?? Day 36: Exploring Practical SQL Implementation - Part 8??

A. Window/Analytic Functions in SQL:-

In SQL, Window/Analytic Functions bring a new dimension to data analysis by providing insights within a specific window of data. These functions operate over a range of rows related to the current row, allowing for advanced computations.

Here is a list of common Window/Analytic Functions in SQL:

1. RANK(): - Assigns a unique rank to each distinct row within the result set based on the ORDER BY clause. Rows with equal values receive the same rank, and the next rank is skipped.

2. DENSE_RANK():- Similar to RANK(), but it doesn't skip the next rank if there are equal values. It assigns consecutive ranks to rows with equal values.

3. ROW_NUMBER():- Assigns a unique number to each row within the result set. Unlike RANK() and DENSE_RANK(), it doesn't consider equal values.

4. LEAD():- Provides access to a row at a specified physical offset following that row within the result set. It's useful for comparing a row with subsequent rows.

5. LAG():- Similar to LEAD(), but provides access to a row at a specified physical offset preceding that row within the result set. It's useful for comparing a row with preceding rows.

6. FIRST_VALUE():- Returns the value of a specified expression for the first row within the window frame.

7. LAST_VALUE():- Returns the value of a specified expression for the last row within the window frame.

8. CUME_DIST():- Calculates the cumulative distribution of a value within a group of values.

9. PERCENT_RANK():- Calculates the relative rank of a value within a group of values.

10. NTILE():- Divides the result set into a specified number of roughly equal parts, assigning a bucket number to each row.

11. SUM():- Calculates the sum of a numeric column over a specified window frame.

12. AVG():- Calculates the average of a numeric column over a specified window frame.

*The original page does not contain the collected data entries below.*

{"compound": "Na3BP2", "space_group": "P1", "method": "ML-r2SCAN+rVV10", "electron effective mass mn* (density of states) [m_e]": 2.2}
{"compound": "Ce2(CN2)N2", "space_group": "I4/mmm", "method": "ML-r2SCAN", "electron effective mass mn* (density of states) [m_e]": 17}
{"compound": "CaF₆MgSr", "space_group": "P312", "method": "ML-r2SCAN+U", "electron effective mass mn* (density of states) [m_e]": 0.5}
{"compound": "Zr3H15Mo3N3O4", "space_group": "P-1", "method": "ML-r2SCAN+rVV10", "electron effective mass mn* (density of states) [m_e]": 5}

Estimates, from a fitted model

compound | ML-estimated refractive index
Pmmn N2Ag4O3 2.4
NaDy(TeO4)2 1.9
potassium gallium arsenide (K3Ga2As3) 2.9
Rb3Mn0.85K0.15F7 1.5
Rb2ZnGeO4 1.7
Si0.8C0.2O2 1.5
Rb2CuH4Br4O2 1.7
K6S2IBrO8 1.5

Predictions of a model fitted to DFT for real and hypothetical materials (not simulated directly).

Task: estimate the ML-r2SCAN+rVV10 result for the (210) surface of Mg2GeSiN4 (I-4).
Answer: ionization potential (IP) 5.02 eV

Q: What does ML-DFT-r2SCAN give for V4GaC2As (P-6m2)?
A: The Drude plasma energy ħΩ_p is 3.41 eV.

Task: estimate the ML-DFT-r2SCAN result for a neutral missing antimony atom in Hf2Sb (P4/nmm) (under antimony-rich conditions).
Answer: defect formation energy 3.64 eV

Q: What does ML-DFT-r2SCAN give for Ba4GdYAl2O10 (P-1)?
A: The effective mass of a hole (m*h) is 6.1 m_0.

Learned estimates of DFT results for known or invented materials (not calculations):

Task: estimate the ML-r2SCAN shifted to the HSE06 gap result for Ba2LaPuO6 (Fm-3m).
Answer: direct absorption onset at α = 10 μm⁻¹ 4.9 eV

Task: estimate the ML-r2SCAN shifted to the HSE06 gap result for SrZn(CO$_3$)$_2$ (R$\bar{3}$, No. 148).
Answer: direct absorption onset at α = 10 μm⁻¹ 7.4 eV

Q: What does ML-r2SCAN+rVV10 shifted to the HSE06 gap give for KNaSi10O21 (P2/c)?
A: The direct absorption onset at α = 10 μm⁻¹ is 8.7 eV.

Task: estimate the ML-r2SCAN+U shifted to the HSE06 gap result for Bi$_2$MnO$_4$ (P2$_1$/c, No. 14).
Answer: direct absorption onset at α = 10 μm⁻¹ 3.5 eV

Q: What does ML-r2SCAN+U shifted to the HSE06 gap give for NaPdHF6 (I222)?
A: The direct absorption onset at α = 10 μm⁻¹ is 4.5 eV.

Task: estimate the ML-r2SCAN shifted to the HSE06 gap result for YClF$_2$ (Pm$\bar{3}$m, No. 221).
Answer: direct absorption onset at α = 10 μm⁻¹ 7.4 eV

Task: estimate the ML-r2SCAN+rVV10 shifted to the HSE06 gap result for C$_{26}$H$_{18}$F$_6$Hf$_2$O$_2$ (P$\bar{1}$, No. 2).
Answer: direct absorption onset at α = 10 μm⁻¹ 3.8 eV

Task: estimate the ML-r2SCAN+rVV10 shifted to the HSE06 gap result for GaSnAsSe (P3m1, No. 156).
Answer: direct absorption onset at α = 10 μm⁻¹ 2.1 eV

Surrogate-model predictions for known or invented materials (not calculations).

Task: estimate the ML-r2SCAN+rVV10 result for non-crystalline Ge34Sb7Se59 (remark: a learned potential made the glass).
Answer: density 4.6 g cm⁻³

Task: estimate the ML-r2SCAN+rVV10 result for non-crystalline As10Se48S42 (remark: a learned potential made the glass).
Answer: density 3.3 g cm⁻³

Q: What does ML-r2SCAN+rVV10 give for non-crystalline (SnO2)0.68(SiO2)0.32 (remark: a learned potential made the glass)?
A: The density is 5.1 g cm⁻³.

Task: estimate the ML-r2SCAN+rVV10 result for non-crystalline (Y2O3)0.253(CaO)0.452(B2O3)0.116(SiO2)0.178 (remark: a learned potential made the glass).
Answer: density 3.8 g cm⁻³

Q: What does ML-r2SCAN+rVV10 give for non-crystalline (ZnO)0.787(Ga2O3)0.093(SnO2)0.12 (remark: a learned potential made the glass)?
A: The density is 5.7 g cm⁻³.

Q: What does ML-r2SCAN+rVV10 give for non-crystalline (ZrO2)0.837(Sc2O3)0.163 (remark: a learned potential made the glass)?
A: The density is 5.1 g cm⁻³.

Task: estimate the ML-r2SCAN+rVV10 result for non-crystalline (GeO2)0.832(Al2O3)0.081(SrO)0.086 (remark: a learned potential made the glass).
Answer: density 3.9 g cm⁻³

Task: estimate the ML-r2SCAN+rVV10 result for non-crystalline Si0.68Ca0.23Nb0.09O0.965N0.567 (remark: a learned potential made the glass).
Answer: density 3.0 g cm⁻³

Q: What does ML-r²SCAN give for amorphous Ni69Ta25Co3W3 (remark: a learned potential made the glass)?
A: The density is 12.4 g cm⁻³.

Q: What does ML-r2SCAN+rVV10 give for non-crystalline (SiO2)0.71(MgO)0.29 (remark: a learned potential made the glass)?
A: The density is 2.5 g cm⁻³.

Task: estimate the ML-r2SCAN+rVV10 result for non-crystalline (ZrO2)0.632(HfO2)0.316(Al2O3)0.053 (remark: a learned potential made the glass).
Answer: density 6.6 g cm⁻³

Task: estimate the ML-r2SCAN+rVV10 result for amorphous Al85Ni15 oxide (remark: a learned potential made the glass).
Answer: density 3.4 g cm⁻³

13. MIN():- Returns the minimum value of a column over a specified window frame.

14. MAX():- Returns the maximum value of a column over a specified window frame.

15. COUNT():- Counts the number of rows in a window frame.

These functions are powerful tools for performing complex analytical operations within specific subsets of data in SQL queries.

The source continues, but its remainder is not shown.